Dispatcher: “9-1-1, what is your emergency?”

You: “Ahh, I would rather not say, but I really need the police.”

Dispatcher: “Sir, we are rather busy here at the moment, unless you are reporting a crime in progress, or some other emergency, I am going to hang up.”

You: “Wait. Don’t hang up. Someone has been sho.. er, injured.”

Dispatcher: “What is the nature of the injury?”

You: “He has a hole in his chest, and he is bleeding a lot.”

Dispatcher: “Okay, sir, how did he get the hole in his chest?”

You: “I would rather not say. In fact, could you do me a favor and call my attorney for me?”

Laughable? Sure, but you get the idea. Here is the deal: Society, made up of the very same folks who will be on your jury, expects other members of society to tell the truth to the police, to be good witnesses to crimes in progress, and to help out other members of society when possible. Your actions will be judged against those expectations, and to the standard of a reasonable and prudent person, knowing what you knew, and standing in your shoes.
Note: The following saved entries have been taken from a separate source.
Simulation summary

## Ti3Hf2C2N3 in Imm2, neutral C-site vacancy (next to 2 Hf and 4 Ti), 50-atom cell, chemical potentials of the pure elements
DFT-HSE06 results
remark: doubtful: it includes the strain energy of another functional's geometry
E_f: 1.4 eV

## HfZr3Se6Te2 in P3m1, neutral Te interstitial, 36-atom cell, from the pure elements
PET-OMat-S (machine-learned potential) results
remark: doubtful: it includes the strain energy of another functional's geometry
E_f: 2.2 eV

## Si4CGe3 in Pmm2, neutral Si-site vacancy (next to 4 Ge), 32-atom cell, chemical potentials of the pure elements
DFT-HSE06 results
remark: doubtful: it includes the strain energy of another functional's geometry
E_f: 2.3 eV

## UPdCu4 in F-43m, neutral Pd-site vacancy, 24-atom cell, chemical potentials of the pure elements
DFT-r2SCAN results
E_f: 2.8 eV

{"formula": "monoclinic HfO2", "case": "Cu in an interstitial position, charge 0, spin 1/2, about C1 symmetry, nucleus: Hf with 7 O at 2.08 to 2.30 Å and 1 Cu at 2.57 Å, 2.57 Å from the atom with the most spin", "xc": "HSE06 hybrid DFT", "remark": "hardly checked against measurements for such a metal; this charge is never the stable one; the orbital term is left out, and may be large; the isotropic part lacks core polarization", "principal component of A(¹⁷⁷Hf) with the smallest absolute value [MHz]": 15.4, "intermediate-magnitude principal value of the ¹⁷⁷Hf hyperfine tensor [MHz]": 19.0, "¹⁷⁷Hf HFC principal value Aii (greatest in magnitude) [MHz]": 41.4}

DFT results

| crystal | symmetry | method | remark | net magnetization [μB/atom] |
|---|---|---|---|---|
| V₂Si₄O₁₃ | P1 | r2SCAN meta-GGA | - | 0.00 |
| Li₆BaCa₃P₂N₈ | P2₁/c | r2SCAN meta-GGA | - | 0.00 |
| HfSiSe | P-3m1 | r²SCAN+rVV10 | - | 0.00 |
| Sn12Ge11SeO48 | P2/m | B3LYP | - | 0.00 |
| KPd₄As₂ | R3̄m | r2SCAN meta-GGA | - | 0.00 |
| In2Se3 | R3m | rev-vdW-DF2 | - | 0.00 |
| La3Mg2Ag4As6 | P31m | r2SCAN meta-GGA | - | 0.00 |
| NaSrWReO₈ | I4̄ | r2SCAN meta-GGA | - | 0.00 |
| Ag16Cd7TcSi8Te8Se24 | Cm | r2SCAN meta-GGA | - | 0.00 |
| GaCrSiO₅ | P1̄ | r2SCAN meta-GGA | - | 0.00 |
| Cs₃Hf₁₂N₁₆ | R32 | r²SCAN+rVV10 | - | 0.00 |
| CsSc₁₆Te₂₀ | C2/m | r²SCAN+rVV10 | the magnetic order is undecided | 0.00 |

Formula; Space group; System; Functional; Remark; net magnetic moment μ [μB/atom]; measured
tetragonal Rb3CrBr6; I4/mmm; external pressure of 2 GPa; PBEsol; -; 0.30; -
tetragonal CrTiCN; P4/mmm; -; LAK; -; 0.57; -
Sr4RuIrO8; C2/m; -3% biaxial strain in the (010) plane, other dimensions held; PBEsol; doubtful; 0.02; -
α-MnS; Fm-3m; -1.2% biaxial strain in the (001) plane; PBE; not the ground state; 2.22; -
monoclinic CuCrOS; Pm; -; PBEsol; -; 0.00; -
rhombohedral NiClI; R3m; external pressure of 4 GPa; B3LYP; -; 0.67; -
orthorhombic Mo3Fe3Ge2; Pmmm; -; rSCAN; -; 0.93; -
L12 CrPt3; Pm-3m; -; PBEsol; -; 0.66; saturation moment per atom = 0.545 μB (Cu3Au type, 0 K, ordered state)
hexagonal Fe7Ge4; P-6m2; -; r²SCAN; -; 1.48; -
cubic TiCo2Bi; Fm-3m; in the TiCo2Sn lattice; PBEsol; -; 0.00; -
TiVS4; P-3m1; -; PBE+D3(BJ); -; 0.11; -
rhombohedral CoCu; R-3m; -; PBE; -; 0.79; -
VSn3S8; -; sheet; LDA; -; 0.07; -
trigonal VSn2S6; P-3m1; -3% strain applied along the [11-20] axis; PBE+D3(BJ); -; 0.11; -
tetragonal NdNi2Ge2; I4/mmm; -; PBEsol; -; 0.71; -
Co3Sb4O6F6; I-43m; -; r²SCAN; -; 0.16; -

Calculated properties

Calculations on a (110) slab of ordered PbS0.5Se0.5 (No. 141) (4.2 Å film) with optB88-vdW yield a VBM depth below vacuum of 4.83 eV.
Calculations on Li2TeF6 (P312) with DFT-r2SCAN yield a formation energy of -2.59 eV atom⁻¹.
Calculations on ThIrSi3 (No. 107) with r²SCAN+SOC yield an electronic density of states near the Fermi level (within about 0.4 eV) of 0.349 states/eV per atom.
With DFT-r2SCAN, we obtain for a (110) slab of Y6AsN2S2 (No. 12) (5.3 Å film) a surface energy of 1.14 J m-2.
Calculations on a two-dimensional (2D) nanosheet of MgPSe3 with SCAN+rVV10 yield an E_vac − E_CBM of 3.75 eV.
Calculations on the As_Si defect in Fe6CSi2 (No. 189) (1 in 6) with DFT-HSE06 (remark: doubtful: the cells may be in different spin or electronic states, so their differences needn't come from the stated change) yield an electronic density of states near the Fermi level (within about 0.4 eV) of 0.303 states/eV per atom, a spin polarisation near the Fermi level of 3.35 %, a total spin moment m_s of the cell of 47.03 μB and a largest on-site spin moment of 2.902 μB.
Calculations on the Cu_Hg defect in cinnabar-type HgSe (1 in 12) with DFT-PBEsol yield a substitutional energy of 0.73 eV.
With BEEF-vdW, we obtain for a (110) slab of MgRuCoSi (No. 216) (6.2 Å film) (remark: doubtful: it includes the strain energy of another functional's geometry) a surface energy of 1.73 J m-2.
Calculations on the (110) surface of CdCN2 (I-42d) (3.4 Å film) with WC yield an E_vac − E_CBM of 2.65 eV.
Calculations on the (010) surface of Rb3Li2I5 (Immm) (6.1 Å film) with HISS (remark: doubtful: it includes the strain energy of another functional's geometry) yield a surface energy of 0.09 J m-2.
Calculations on the v_Mg× defect in Mg2AuAg (No. 123) (32-atom cell) with DFT-r2SCAN yield a mean radial displacement of the defect's first coordination shell (positive outward) of -0.074 Å and a max. displacement of host atoms of 0.163 Å.
Calculations on Ni substituting for Fe in FePt2Sn4 (P-1) (1 in 4) with DFT-r2SCAN yield an electronic density of states near the Fermi level (within about 0.4 eV) of 0.349 states/eV per atom, a spin polarisation near the Fermi level of -4.04 %, a total spin moment m_s of the cell of 2.985 μB and a largest on-site spin moment of 2.937 μB.
With DFT-PBEsol, we obtain for the v_Co× defect (next to 1 Pd and 6 Te) in Co2PdNiTe6 (No. 146) (30-atom cell, from the pure elements) an E_f of 0.21 eV.
Calculations on the Se_Sb defect (site 1 of 3) in In5GaP3Sb3 (No. 156) (1 in 9) with BLYP+D3 yield a calculated electronic gap between occupied and empty levels of 0.000 eV.
Calculations on the v_Mg× defect in Mg2InN (No. 166) (28-atom cell, from the pure elements) with DFT-PBEsol yield an E_f of 3.03 eV.
Calculations on a (10-11) slab of Y4Ru2Ag (No. 166) (8.2 Å film) with optB88-vdW yield an electronic density of states near the Fermi level (within about 0.2 eV) of 0.795 states/eV per atom.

Compound	Case	Theory	Remark	Zr 3d5/2 binding energy (referenced to the vacuum level of the adsorbate-free surface, calibrated to one measured line) [eV]
hydroxylated (-111) face of monoclinic-phase ZrO2 bearing 4.5 bridging OH groups per square nanometer	surface Zr atom (bonded to 6 O, and to S of the adsorbate; 1.2 Å below the adsorbate-free surface's top heavy atom) beside reacted BuSH (split into C4H9S (on Zr) and H (on O)), adsorbate coverage of 0.75 per nm²	HSE06 ΔSCF on r2SCAN+rVV10 geometries	its lab check passed, but had no case like this; its calibration, in a metal, may not carry over; other products may be lower; less sure for a transition metal in a compound	186.05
DFT results

r2SCAN meta-GGA run on SrLa2HfO6 (R3, #146) finished: volumetric mass density = 6.688 g/cc, average nearest-neighbor distance = 2.192 angstrom, unit-cell parameter a = 6.019 angstrom, cell length c = 15.19 angstrom, avg. NN distance at the La site (6 neighbors) = 2.465 angstrom
DFT (PBEsol) run on Rb2TeO2F4 (I4/m, #87), -1.6% uniaxial strain along [001] (remark: without LO-TO splitting) finished: highest optical phonon frequency at Γ = 807 cm-1
r2SCAN meta-GGA run on WPd2 (Immm, #71) finished: lowest optical phonon frequency at Γ (imaginary shown as negative) = 116.4 cm-1
r2SCAN+D3(BJ) run on Bi2S2Te (C2/m), -1.5% uniaxial strain along [100] finished: longest S bond length in the first coordination shell = 2.751 angstrom, average transverse strain = 0.533 %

If you don’t believe me, ask any attorney.

Do you think the members of the jury will find it a little odd that instead of telling the police that you shot the guy who was attacking you, you whip out your 5th Amendment Rights “sure to go to jail” wallet card and hand it to the first police officer who asks, “What happened here?” Do you think that the members of the jury would have done the same thing under the same circumstances, or do you think perhaps they might simply tell the police that they were attacked and that man on the ground attacked them?